Within the Bayesian statistical framework we infer the incompressibility $K_0$, skewness $J_0$ and kurtosis $Z_0$ parameters of symmetric nuclear matter (SNM) at its saturation density $\rho_0$ using the constraining bands on the pressure in cold SNM in the density range of 1.3$\rho_0$ to 4.5$\rho_0$ from transport model analyses of kaon production and nuclear collective flow in relativistic heavy-ion collisions. As the default option assuming the $K_0$, $J_0$ and $Z_0$ have Gaussian prior probability distribution functions (PDFs) with the means and variances of $235\pm 30$, $-200\pm 200$ and $-146\pm 1728$ MeV, their posterior most probable values are narrowed down to 192$^{+12}_{-16}$ MeV, -180$^{+100}_{-110}$ MeV and 200$^{+250}_{-250}$ at 68\% confidence level, respectively.

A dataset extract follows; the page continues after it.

Calculated properties

According to r²SCAN, Y<sub>3</sub>AlC<sub>3</sub> (space group No. 51) has a phonon-limited resistivity at 300 K of 34.0 μΩ cm. According to GGA-PBEsol, WMn<sub>2</sub>B<sub>4</sub> (space group No. 71) has a phonon-limited resistivity at 300 K of 12.0 μΩ cm.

The results are largely independent of the prior PDFs of $J_0$ and $Z_0$ used. However, if one adopts the strong belief that the incompressibility $K_0$ has a uniform prior PDF within its absolute boundary of 220-260 MeV as one can find easily in the literature, the posterior most probable values of $K_0$, $J_0$ and $Z_0$ shift to $K_0=220^{+6}_{-0}$ MeV, $J_0=-390^{+60}_{-70}$ MeV and $Z_0=600^{+200}_{-200}$ MeV, respectively. While the posterior PDFs of the SNM EOS parameters depend somewhat on the prior PDF of $K_0$ used, the results from using different prior PDFs are qualitatively consistent. The uncertainties of all three parameters are significantly reduced especially for the $J_0$ and $Z_0$ parameters compared to their current values.